Chessmen’s move suggests an endgame over Elgin Marbles
Chessmen’s move suggests an endgame over Elgin Marbles
The British Museum has agreed to return on loan some 12th century chess pieces to the Isle of Lewis after 180 years
Published in the Times at 12:01AM, December 28 2013
Campaigners for the return of the Elgin Marbles believe the repatriation of half a dozen medieval chess pieces to the Isle of Lewis could mark the beginning of the endgame in their longest-running cultural battle.
From 2016, the chessmen will be permanently housed on their “home” island for the first time in 180 years, when they arrive at a purpose-built gallery from the British Museum. For advocates of the Marbles’ return to Greece, the move sets a clear precedent.
“So many of the original objections put up by the British Museum for refusing to return the Marbles to Athens have been swept aside,” said Tom Flynn, of the British Committee for the Reunification of the Parthenon Marbles. “There are no reasons remaining to prevent them entering a dialogue with the Greeks now about the terms of and conditions under which return might be considered.”
The chessmen will arrive on “long-term loan” at Lews Castle, high above Stornoway harbour, where work goes on to complete the £8.5 million museum which will be their home.
The island’s new centre is being built to a demanding specification. The pieces, each carved from walrus ivory, will be exhibited behind 11.5mm anti-bandit glass, and there are tremor alarms and lockdown systems to prevent vandalism or theft.

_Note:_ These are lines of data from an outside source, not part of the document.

{"formula": "trigonal AgCu₂ intermetallic", "sg": "P-3m1, No. 164", "xc": "GGA-PBEsol", "volume [Å³ per atom]": 13.4}
{"formula": "cubic LiAg₃Cl₄ (lithium silver chloride)", "sg": "Pm-3m, No. 221", "xc": "PW91", "volume [Å³ per atom]": 21.2}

Simulation summary

According to GGA-PBEsol, the (11-20) surface of In5PAs4 (space group R3m) (6.4 Å film) has an ionisation energy of 4.97 eV.
According to PBE+D3(BJ), an ultrathin sheet of Mo3S5Se (space group No. 8) (1 monolayer) (remark: doubtful) has an ionisation energy of 5.91 eV.
At the HSE06@PBE level, the (0 0 1) surface of NaZnF3 (sodium zinc fluoride) (space group No. 62) (5.4 Å thick film) shows an ionisation energy of 9.14 eV.
According to TPSS, a (101)-cut slab of RbInTe2 (ca. 8 Å thick, outermost rubidium exchanged for gold) has an ionisation energy of 5.27 eV.
At the GGA-PBE level, the (1 1 0) surface of chalcopyrite copper gallium diselenide (5.9 Å thick film) shows an ionisation energy of 5.08 eV.
According to r2SCAN meta-GGA, the (1 0 0) surface of WRuO4 (space group No. 113) (9.5 Å thick film) has an ionisation energy of 5.80 eV.
According to GGA-PBE, the (11-20) surface of Mg2Hg2S3Se (space group R3m) (6.3 Å film) has an ionisation energy of 5.88 eV.
At the GGA-PBE level, the (1 0 0) surface of GeSi2 (space group No. 119) (H-passivated thin film, t = 3.9 Å) shows an ionisation energy of 5.06 eV.
At the PBE+D3(BJ) level, the (1 0 0) surface of SnSiO4 (space group No. 31) (7.5 Å thick film) (remark: doubtful: the cell's symmetry or starting geometry may have kept it from a lower structure) shows an ionisation energy of 6.45 eV.
At the LDA+U level, the (11-20) surface of MgZn4S5 (space group R3m) (3.9 Å film) shows an ionisation energy of 6.73 eV.
According to r2SCAN meta-GGA, the (0001) surface of alpha-quartz SiO2 (space group P3221) (5.5 Å film) has an ionisation energy of 8.59 eV. Experimentally, SiO2 (amorphous) has an ionisation energy of 9.4 eV.
According to LDA+SOC, an ultrathin sheet of 2H-tin disulfide (space group No. 164) (1 monolayer) has an ionisation energy of 6.93 eV. Experiment gives SnS2 (P-3m1) an ionisation energy of 6.44 eV (single crystal, 300 K, slight surface contamination, possible band bending, XPS).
DFT results

Q: What does r2SCAN with HSE06 band edges give for F on O's site in Sr6Pd5O15 in C2 (site 4c at 0.14 0.85 0.85)?
A: The N_unpaired (q = +1) is 0.00, the N_unpaired (q = 0) is 1 and the N_unpaired (q = -1) is 0.00.

Q: What does r2SCAN with HSE06 band edges give for an Al-on-Ge substitution (AlGe) in alpha-PbO2-type GeO2 (remark: further charges may be stable)?
A: The N_unpaired (q = 0) is 1 and the N_unpaired (q = -1) is 0.00.

Q: What does r2SCAN with HSE06 band edges give for a Sb-on-Pb substitution (SbPb) in Rb2Li14Pb3O14 in Immm (site 2c at 0.5 0.5 0) (remark: further charges may be stable)?
A: The N_unpaired (q = +1) is 0.00 and the N_unpaired (q = 0) is 1.

Q: What does r2SCAN with HSE06 band edges give for Co on Sc's site in Sm2CoScO6 in P21/c?
A: The N_unpaired (q = -1) is 3 and the N_unpaired (q = -2) is 2.

Q: What does r2SCAN with HSE06 band edges give for F vacancy in CsSbF6 in R-3?
A: The N_unpaired (q = +1) is 0.00, the N_unpaired (q = 0) is 1 and the N_unpaired (q = -1) is 0.00.

Q: What does r2SCAN with HSE06 band edges give for a Zr-on-Lu substitution (ZrLu) in β-Lu2Si2O7?
A: The N_unpaired (q = +1) is 0.00 and the N_unpaired (q = 0) is 1.

Task: estimate the r2SCAN with HSE06 band edges result for antisite Zn on the Ga sublattice (ZnGa) in ZnGa2O4 in Imma (site 4e at 0 0.25 0.63) (remark: further charges may be stable).
Answer: N_unpaired (q = 0) 1 and N_unpaired (q = -1) 0.00

Task: estimate the r2SCAN with HSE06 band edges result for a Mn-on-Ga substitution (MnGa) in alpha-GaN.
Answer: N_unpaired (q = +2) 2, N_unpaired (q = +1) 3, N_unpaired (q = 0) 4 and N_unpaired (q = -1) 5

Q: What does r2SCAN with HSE06 band edges give for a Sb-on-Sn substitution (SbSn) in La2SnS5 in Pbam?
A: The N_unpaired (q = +1) is 0.00, the N_unpaired (q = 0) is 1 and the N_unpaired (q = -1) is 0.00.

Task: estimate the r2SCAN with HSE06 band edges result for F on O's site in ScTiSbO6 in P-31c.
Answer: N_unpaired (q = +1) 0.00, N_unpaired (q = 0) 1 and N_unpaired (q = -1) 0.00

Q: What does r2SCAN with HSE06 band edges give for a vacant Al site (VAl) in 2H-AlN?
A: The N_unpaired (q = -2) is 1 and the N_unpaired (q = -3) is 0.00.

Q: What does r2SCAN with HSE06 band edges give for an Y-on-Ba substitution (YBa) in Ba4La3F17 in P1 (site 1a at 0.43 0.84 0.7)?
A: The N_unpaired (q = +1) is 0.00 and the N_unpaired (q = 0) is 1.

non-crystalline InGaZnO₄, O atom (bonded to 2 In and 2 Zn; 3.44 Å from the defect) at an O vacancy (charge 0; the missing O was bonded to 2 Ga and 1 Zn; nearest metals Ga at 2.3 Å, Zn at 2.7 Å, Ga at 3.1 Å, Ga at 3.2 Å and Zn at 3.5 Å) by r2SCAN (remark: not checked against measurements; a learned potential made the glass; includes a lasting rearrangement of the glass; with the core hole its sign may differ) -> initial-state O 1s binding energy relative to the average for oxygen in the defect-free film -0.46 eV, initial-state ΔBE(O 1s) vs. the same atom without the defect 0.05 eV
In-Ga-Zn oxide (amorphous, 2:1:1 metal atomic ratio), O atom (bonded to 2 In and 1 Ga; 3.41 Å from the defect) at interstitial H (charge +1; as a hydroxyl; nearest metals Zn at 2.3 Å, In at 2.6 Å, In at 2.7 Å, In at 2.9 Å and In at 2.9 Å) by r2SCAN (remark: not checked against measurements; a learned potential made the glass; without the cell's charged background, about 0.2 eV higher per unit of positive charge; with the core hole its sign may differ) -> initial-state O 1s binding energy relative to the average for oxygen in the defect-free film 0.06 eV, initial-state ΔBE(O 1s) vs. the same atom without the defect 0.24 eV
In-Ga-Zn oxide (amorphous, 1:2:1 metal atomic ratio), O atom (bonded to 2 Ga and 1 Zn; 2.89 Å from the defect) at interstitial H (charge +1; as a hydroxyl; nearest metals Ga at 2.4 Å, Ga at 2.4 Å, Zn at 2.4 Å, Ga at 2.7 Å and Zn at 2.8 Å) by r2SCAN (remark: not checked against measurements; a learned potential made the glass; without the cell's charged background, about 0.2 eV higher per unit of positive charge; with the core hole its sign may differ) -> initial-state O 1s binding energy relative to the average for oxygen in the defect-free film 0.14 eV, initial-state ΔBE(O 1s) vs. the same atom without the defect 0.07 eV
In-Ga-Zn oxide (amorphous, 2:2:1 metal atomic ratio), O atom (bonded to 2 In, 1 Ga and 1 Zn; 3.96 Å from the defect) at interstitial H (charge +1; as a hydroxyl; nearest metals Ga at 2.3 Å, Zn at 2.6 Å, Ga at 2.9 Å, In at 3.1 Å and Ga at 3.2 Å) by r2SCAN (remark: not checked against measurements; a learned potential made the glass; includes a lasting rearrangement of the glass; without the cell's charged background, about 0.2 eV higher per unit of positive charge; with the core hole its sign may differ) -> initial-state O 1s binding energy relative to the average for oxygen in the defect-free film 0.15 eV, initial-state ΔBE(O 1s) vs. the same atom without the defect 0.07 eV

LDA run on monoclinic SnSSe [Cm], sheet, 2 monolayers (remark: doubtful) finished: ionization energy = 6.20 eV
r²SCAN run on BeSnP₂, (110) film, ≈10-Å-thick layer with the outermost P substituted by As, indices in the ordered crystal's lattice basis finished: electron affinity = 4.56 eV
rSCAN run on tetragonal Zn₂TeS [P4̄m2] finished: energy of mixing from ZnTe and ZnS in the F-43m structure = 69.07 meV/atom
rVV10 run on Ru2Cl3Br3 [Amm2], Pt substituting for Ru, 1 in 8 (remark: doubtful) finished: density of states within about 0.4 eV of the Fermi level = 0.584 states/eV per atom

Crystal  System  Method  Remark  Zn 2p binding energy relative to the average for zinc in the defect-free film [eV]
InGaZnO$_4$ in a low-density amorphous state at 5.53 g/cm³  Zn atom (neighbours O at 1.98, 2.03 and 2.09 Å; H at 1.71 Å; nearest metal Zn at 3.02 Å; 1.71 Å from the defect) at an O vacancy holding one H (charge -1; as H on metal; the missing O was bonded to 1 In, 1 Ga and 1 Zn; nearest metals Zn at 1.8 Å, In at 2.4 Å, Ga at 2.8 Å, In at 2.9 Å and Zn at 3.0 Å)  r2SCAN ΔSCF  not checked against measurements; a learned potential made the glass; metals trap two of the electrons, and in HSE06 such forms are almost never as stable as charge +1; includes a lasting rearrangement of the glass; without the cell's charged background, about 0.2 eV higher per unit of positive charge  0.38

At the r2SCAN+U level, Rb$_2$FeTiO$_4$ [No. 36] shows a ρ$_{calc}$ of 3.80 g/cm^3 and an energy above the lowest-energy combination of other phases of 24 meV per atom. At the PBE level, La$_3$Al$_4$B$_{12}$ [No. 123] shows a bulk modulus B$_0$ of 125 GPa. According to r2SCAN+U, Mn$_2$AlOsO$_6$ [No. 14] has a volume per atom of 10 A^3/atom. According to PBE, NdSBr [No. 14] has a formation energy from the elements of -2.0 eV atom⁻¹.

First-principles data

tetragonal YSc₂AlN₄ [I4/mmm], +1% strain applied along the [100] axis | PET-OMat-S (machine-learned potential) | energy relative to the unstrained cell 0.982 meV/atom | uniaxial stress, positive in tension 2.610 GPa
InS, sheet | PW91 | hole mass (harmonic mean over directions) 0.577 m_e
BaSc2ZrO6 [R32] | PBE+U+D3(BJ)-ATM (remark: doubtful) | hole mass (harmonic mean over directions) 0.990 m_e
alpha-quartz GeO2 [P3221], +3% biaxial strain in the (0001) plane | HSE06@PBE | theoretical band gap 5.19 eV; vs experiment: unstrained GeO2 (hexagonal, quartz type, P3121): band gap = 6.6 eV
tetragonal Pb₃ZrHf₂O₉ [P4/mmm] | LDA | energy of formation -2.85 eV/atom
Ti2C [Fd-3m], +1.5% biaxial strain in the (001) plane | PBEsol | theoretical band gap 0.00 eV
hexagonal Pr₅NiPb₃ [P6₃/mcm] | PBE | volume 30.8 Å³/atom
hexagonal WMo₂N₃ [P6̄m2] | PET-MAD-S 1.6 (machine-learned potential) | volume 10.0 Å³/atom
cubic Sr₂ZrTiO₆ [Fm3̄m], -2% strain applied along the [001] axis | PBE | energy relative to the unstrained cell 5.053 meV/atom | uniaxial stress, positive in tension -6.099 GPa
trigonal Zn₃S₂Se [P3m1], (0001) in-plane biaxial strain of -3% | PBEsol | energy relative to the unstrained cell 18.72 meV/atom | mean in-plane stress, positive in tension -4.834 GPa
4H-silicon carbide, initial space group P63mc | PBEsol+D3(BJ) | shear modulus (Hill average) 186.9 GPa | Young's modulus (Hill average) 439.1 GPa | elastic constant C11 501.0 GPa | elastic constant C12 117.5 GPa | elastic constant C13 57.53 GPa; vs experiment: Young's modulus = 480 GPa (4H, single crystal, 298 K, p-type layer, doubly-clamped beams, resonant beam frequency), C11 = 502 GPa (hexagonal (4H, 6H), single crystal, one value given for both 4H and 6H), C12 = 95 GPa (hexagonal (4H, 6H), single crystal, one value given for both 4H and 6H), C13 = 56 GPa (hexagonal (4H, 6H), single crystal, one value given for both 4H and 6H); SiC (phase not stated): shear modulus = 181 GPa (ceramic, 99.99% pure)
trigonal CdZnO₂ [P3m1] | PBE (remark: doubtful: it includes the strain energy of another functional's geometry) | energy of formation -1.19 eV/atom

The Greek Government believes that the issue of the Marbles is clear-cut, said Evangelos Venizelos, the Deputy Prime Minister. The request to return the Marbles was not simply made in the name of his country, but “in the name of the cultural heritage of the world and with the voice of the mutilated monument itself, that cries out for its marbles to be returned”.
Made in the 12th century, the chessmen were discovered near Uig on the Isle of Lewis some time before 1831. They were then taken from the island — “looted” according to one school of thought — arriving in Edinburgh, where they were acquired by a dealer in antiquities. He sold ten pieces to a local collector, and these now form the basis of the small collection at the National Museum of Scotland. The remaining 82 were sold to the British Museum.
Linda Fabiani MSP, a former SNP Culture Minister, said: “There are strong feelings in the Western Isles and throughout Scotland that all the chessmen should be returned from London,” she said. “The same applies to the Elgin Marbles.”
The British Museum said: “The simple precondition required by the trustees before they will consider whether or not to lend an object is that the borrowing institution acknowledges the British Museum’s ownership of the object. In the case of the Lewis chessmen, the Scottish government acknowledges the museum’s trustees’ title. The Greek Government does not recognise that the trustees own the Parthenon sculptures on behalf of the world public and has not requested a loan of these objects.”